The larger point to be made is this: Society, both fans of FBBs and everyone else, cannot seem to separate female bodybuilders and violence from their imaginations. I’ve written this before but will rewrite it again. My ultimate female muscle-related fantasy has nothing to do with violence. It has more to do with a romantic candle-lit dinner, a fine bottle of wine, a nice long walk along the beach, and an entire evening of passionate lovemaking. No one gets tied up. No one gets paddled for being “bad.” No one gets verbally abused. No one feels any pain. Everything is pleasant, sensual, low-key, and most of all, idyllic. In other words, I’d love to spend an entire night with Alina Popa in a setting that looks more like a cheap romance novel than a creepy bondage-themed Dark Web video.

I’d love to spend a peaceful evening with Gina Aliotti.

Yet, not everyone shares my pacifistic fantasy. There are lots of folks – and this is not a negative judgment about them – who want a more “antagonistic” experience. They want Miss Popa to burn them with hot candle wax. They want her to pick them up and toss them to the ground like a rag doll. They want her to punch them in the belly until they surrender. They want her to crush their head between her thighs until they “tap out.” They want all that…and more.

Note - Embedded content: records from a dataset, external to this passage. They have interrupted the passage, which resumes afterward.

DFT results

[LC-ωPBE-D3(BJ)/SMD//B3LYP-D4 with no outer waters] aqueous-phase conversion of [Co(H₂O)₆]³⁺ to [Co(C₂H₄NO₂)(H₂O)₄]²⁺ by uptake of C₂H₄NO₂⁻ and loss of 2 H₂O, ligand, in any protonation state: glycinate (remark: the same calculation in ωB97M-V/SMD missed its lab check; the method's mean absolute error on like measurements is 8.8 log units): log10 of the stability constant at 25 °C = 33.2
[r2SCAN-D4/SMD//B3LYP-D4 with 12 explicit outer waters] the aqueous equilibrium [Ru(H2O)6]³⁺ + C3H3NS ⇌ [Ru(C3H3NS)(H2O)5]³⁺ + H2O, ligand, in any protonation state: thiazole (remark: the same calculation in ωB97M-V/SMD missed its lab check; the method's mean absolute error on like measurements is 1.9 log units): log10 of the stability constant at 25 °C = 7.3
[LC-ωPBE-D3(BJ)/SMD//B3LYP-D4 with no outer waters] the aqueous equilibrium [La(H2O)9]³⁺ + C2H6O7P2²⁻ ⇌ [La(C2H6O7P2)(H2O)6]⁺ + 3 H2O, ligand, in any protonation state: 1-hydroxyethane-1,1-diphosphonate (remark: the same calculation in ωB97M-V/SMD missed its lab check; the method's mean absolute error on like measurements is 8.8 log units): log10 of the stability constant at 25 °C = 15.6
[ωB97M-V/SMD//B3LYP-D4 with 12 explicit outer waters] ligand substitution [Co(CH₂N₅)(H₂O)₅]⁺ + CH₂N₅⁻ → [Co(CH₂N₅)₂(H₂O)₄] + H₂O in aqueous solution, ligand, in any protonation state: 5-aminotetrazolate (remark: this method missed its lab check; the method's mean absolute error on like measurements is 1.8 log units): log10 of the stability constant at 25 °C = 0.2, standard Gibbs energy of reaction (Δ_rG°) at 25 °C = -0.9 kJ mol⁻¹
[PBE0-D3(BJ)/SMD//B3LYP-D4 with no outer waters] aqueous equilibrium [TiF6]²⁻ + F⁻ ⇌ [TiF7]³⁻ (remark: the same calculation in ωB97M-V/SMD missed its lab check; the method's mean absolute error on like measurements is 8.8 log units): log10 of the stability constant at 25 °C = -18.9
[ωB97M-V/SMD//B3LYP-D4 with 12 explicit outer waters] the aqueous equilibrium [Sn(H2O)5]²⁺ + C2H8N2 ⇌ [Sn(C2H8N2)(H2O)2]²⁺ + 3 H2O, ligand, in any protonation state: ethylenediamine (remark: this method missed its lab check; the method's mean absolute error on like measurements is 1.8 log units; a structure keeps a stray imaginary mode): log10 of the stability constant at 25 °C = 6.5, standard Gibbs energy of reaction (Δ_rG°) at 25 °C = -37.1 kJ mol⁻¹
[LC-ωPBE-D3(BJ)/SMD//B3LYP-D4 with no outer waters] [Cu(CN)(H₂O)₃](aq) + CN⁻(aq) ⇌ [Cu(CN)₂(H₂O)₂]⁻(aq) + H₂O, ligand, in any protonation state: cyanide (remark: the same calculation in ωB97M-V/SMD missed its lab check; the method's mean absolute error on like measurements is 8.8 log units): log10 of the stability constant at 25 °C = 15.2
[ωB97M-V/SMD//B3LYP-D4 with 12 explicit outer waters plus a DLPNO-CCSD(T) correction found without them] the aqueous equilibrium [GeF3]⁻ + F⁻ ⇌ [GeF4]²⁻ (remark: the same calculation in ωB97M-V/SMD missed its lab check; the method's mean absolute error on like measurements is 2.3 log units): log10 of the stability constant at 25 °C = -6.3
[LC-ωPBE-D3(BJ)/SMD//B3LYP-D4 with no outer waters] complexation equilibrium [Sn(H₂O)₅]²⁺ + C₂O₄²⁻ ⇌ [Sn(C₂O₄)(H₂O)₂] + 3 H₂O in water, ligand, in any protonation state: oxalate (remark: the same calculation in ωB97M-V/SMD missed its lab check; the method's mean absolute error on like measurements is 8.8 log units): log10 of the stability constant at 25 °C = 22.5
[r2SCAN-D4/SMD//B3LYP-D4 with no outer waters] [Cu(H₂O)₆]²⁺ + CN⁻ = [Cu(CN)(H₂O)₄]⁺ + 2 H₂O (aqueous), ligand, in any protonation state: cyanide (remark: the same calculation in ωB97M-V/SMD missed its lab check; the method's mean absolute error on like measurements is 8.8 log units): log10 of the stability constant at 25 °C = 16.8
[ωB97M-V/SMD//B3LYP-D4 with no outer waters] [Cu(C₂H₈N₂)(H₂O)₃]²⁺ + C₂H₈N₂ ⇌ [Cu(C₂H₈N₂)₂(H₂O)₂]²⁺ + H₂O in water, ligand, in any protonation state: ethylenediamine (remark: this method missed its lab check; the method's mean absolute error on like measurements is 8.1 log units): log10 of the stability constant at 25 °C = 15.0, standard Gibbs energy of reaction (Δ_rG°) at 25 °C = -85.5 kJ mol⁻¹
[PBE0-D3(BJ)/SMD//B3LYP-D4 with 12 explicit outer waters] association of [Zn(NH₃)₅]²⁺ and NH₃ yielding [Zn(NH₃)₆]²⁺ in aqueous medium (remark: the same calculation in ωB97M-V/SMD missed its lab check; the method's mean absolute error on like measurements is 2.2 log units): log10 of the stability constant at 25 °C = -2.6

Simulation summary

Calculations on an O atom (bonded to 1 In, 1 Ga and 1 Zn; to 1 In, 1 Ga and 2 Zn without the defect; 2.05 Å from the defect) at an O vacancy (charge 0; the missing O was bonded to 2 In, 1 Ga and 1 Zn; nearest metals In at 1.9 Å, Zn at 2.0 Å, Ga at 2.0 Å, In at 2.1 Å and Zn at 3.3 Å) in amorphous InGaZnO4 with r2SCAN (remark: not checked against measurements; a learned potential made the glass; with the core hole its sign may differ) yield an O 1s BE shift (initial state only) vs. mean O BE of the defect-free film of -0.11 eV and a defect-induced initial-state shift in the O 1s binding energy of the same atom of -0.05 eV.
Calculations on H at an interstitial site in amorphous In-Ga-Zn oxide (In:Ga:Zn = 1:1:4 at. ratio) (structure 4, 156 atoms per cell) with r2SCAN (remark: a learned potential made the glass; not checked against measurements) yield a mean energy over all O sites relative to the most stable form found, charge +1 of 0.58 eV and a root-mean-square deviation of the site energy from its mean over all O sites, q = +1 of 0.36 eV.
Calculations on a Co-on-Ti substitution in cubic strontium titanium oxide [#221] with r²SCAN with HSE06 band edges (remark: less sure for a partly filled d or f shell; the host's gap is unsure; this method missed its lab check) yield a (+2/+1) CTL above the VBM of 0.65 eV, a (+2/+1) CTL below the CBM of 2.68 eV, a (+1/0) CTL above the VBM of 0.91 eV, a (+1/0) CTL below the CBM of 2.42 eV, a (0/-1) CTL above the VBM of 1.18 eV and a (0/-1) CTL below the CBM of 2.15 eV.
Calculations on bond scission in CH3C(C)CHC(C)CH3* to give CH3C(C)CH* and CH3CC* on Ru(0001) with a pre-existing CN adlayer of density 2.0 nm⁻² (1.02 nm² of surface per periodic cell) with rev-vdW-DF2 yield a C···C distance in the TS, breaking bond of 2.08 Å, a modulus of the imaginary harmonic frequency of the transition structure on a rigid slab of 369 1/cm, a transition-state net Bader charge of the adsorbate of -1.05 e and a zero-point vibrational energy correction to the forward reaction barrier of -0.10 eV.
Calculations on a free-standing (10-10) nanofilm (thickness 1.12 nm) of molybdenum monophosphide [#187] (8 atomic layers thick, different top and bottom surfaces, ordered adsorption of H (9.7 atoms/nm²) on the P-terminated top only, conduction along [1-210] at 300 K) with r2SCAN (remark: not checked against measurements) yield a ballistic conductance per width G/W at -0.2 eV relative to the Fermi level of 7.85 G₀/nm, a ballistic conductance per width G/W at -0.1 eV relative to the Fermi level of 7.66 G₀/nm, a ballistic conductance per width G/W at +0.1 eV relative to the Fermi level of 7.21 G₀/nm and a ballistic conductance per width G/W at +0.2 eV relative to the Fermi level of 7.50 G₀/nm.
With scalar-relativistic r²SCAN, we obtain for an isolated neutral O–Cr atom pair (lowest-energy spin-unrestricted solution found) an expectation value of the S² operator with the atoms 0.125 Å apart of 2.00, an expectation value of the S² operator with the atoms 0.15 Å apart of 2.00, an expectation value of the S² operator with the atoms 0.2 Å apart of 0.00, an expectation value of the S² operator with the atoms 0.25 Å apart of 0.00, an expectation value of the S² operator with the atoms 0.3 Å apart of 0.00 and an expectation value of the S² operator with the atoms 0.35 Å apart of 0.00.
With r2SCAN, we obtain for N on the O site neighboring N on the O site in sinoite (disilicon dinitride oxide) (in the q = 0 charge state) (remark: such values missed their lab check) an initial-state chemical shift of the nitrogen 1s binding energy for one atom 0.2 Å from the centre of the defect, referenced to the perfect lattice of 0.86 eV, an initial-state chemical shift of the nitrogen 1s binding energy for one atom 1.4 Å from the centre of the defect, referenced to the perfect lattice of 1.04 eV, an initial-state chemical shift of the N 1s binding energy with respect to the defect-free host, averaged over 2 atoms located 2.5 Å from the center of the defect of -0.62 eV, an initial-state chemical shift of the N 1s binding energy with respect to the defect-free host, averaged over 2 atoms located 2.8 Å from the center of the defect of -0.17 eV, an initial-state chemical shift of the N 1s binding energy with respect to the defect-free host, averaged over 2 atoms located 3.2 Å from the center of the defect of 0.26 eV and an initial-state chemical shift of the N 1s binding energy with respect to the defect-free host, averaged over 2 atoms located 3.7 Å from the center of the defect of -0.02 eV.
With TASK on r²SCAN geometries, we obtain for the I_2 stacking fault on (0001) in boron nitride [#186] (image separation of 50 Å) (remark: not checked against measurements) a calculated narrowing of the energy gap E_g of 0.029 eV, a ΔE_v relative to the perfect crystal of 0.003 eV and a conduction band offset relative to the perfect crystal (positive upward) of -0.026 eV.
Calculations on an isolated pair of neutral Ag and Pt atoms (lowest electronic state found, spin-unrestricted) with scalar-relativistic r²SCAN (remark: spin-contaminated, so the true ground state's may differ) yield an excess of α over β electrons at an interatomic distance of 0.45 Å of 1, an excess of α over β electrons at an interatomic distance of 0.5 Å of 1, an excess of α over β electrons at an interatomic distance of 1.2 Å of 1 and an excess of α over β electrons at an interatomic distance of 1.3 Å of 1.
With r²SCAN on HSE06 geometries, we obtain for Co on a lattice site in elemental silicon (charge -2, spin 3/2, about Td symmetry, nucleus: Co with 4 Si at 2.31 Å, part of the defect and with the most spin) (remark: sensitive to the k-mesh) a N↑ − N↓ in the atom's Voronoi cell of 1.992 electrons.
With LAK + Boltzmann transport with a constant mean free path, we obtain for NbNiSi [#62] (r2SCAN cell and atomic positions, with c > a > b) (remark: the same calculation in r2SCAN missed its lab check) a n_H(295 K) from the magnitude of the mean Hall coefficient of 3.40 ×10²² cm⁻³ and a ratio of Hall mobility to mean free path (in nm) at 295 K of 1.01 cm²/Vs.
With transition-state theory on optB88-vdW//r²SCAN+rVV10 (no better than guessing on published processes), we obtain for the initial uptake of bis(ethylcyclopentadienyl)ruthenium after the inhibitor bis(dimethylamino)dimethylsilane (100 Pa; a full layer wherever it stays) on Ru(0001) (bare) vs. β-Si3N4(0001) (OH: 6.0 nm⁻², NH: 6.0 nm⁻²) (p_precursor = 10 Pa) (remark: r2SCAN+rVV10 missed its lab check on sticking probabilities; first steps on ideal surfaces, not a film's selectivity; the slab has a lower form; this approach missed its lab check on selectivity; uptake on Ru(0001) is rough; uptake on hydroxylated Si3N4 may be too low) a base-10 logarithm of the Ru(0001)-to-hydroxylated-Si3N4 uptake rate ratio at 150 °C of 41.2, a base-10 logarithm of the Ru(0001)-to-hydroxylated-Si3N4 uptake rate ratio at 250 °C of 33.3 and a base-10 logarithm of the Ru(0001)-to-hydroxylated-Si3N4 uptake rate ratio at 350 °C of 27.9.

Well, to that I say this: That’s fine.

That’s fine. But that’s not for me. And it probably never will be my cup of tea. I tend to have a “live and let live” attitude toward most things in life. I have nothing against violent fantasies unless things cross a certain line. Yet, there is a significant part of my brain that feels uncomfortable with this. Why must we think about female bodybuilders within this context? Why are we unable to separate FBBs from the violent chambers of our imaginations? Why do our minds automatically go there? Is this unhealthy, or just the cost of doing business? Is it possible to love female bodybuilders in a non-violent way, or is it inevitable that this motif will always seep its way in?

I have no good answers. Only more questions.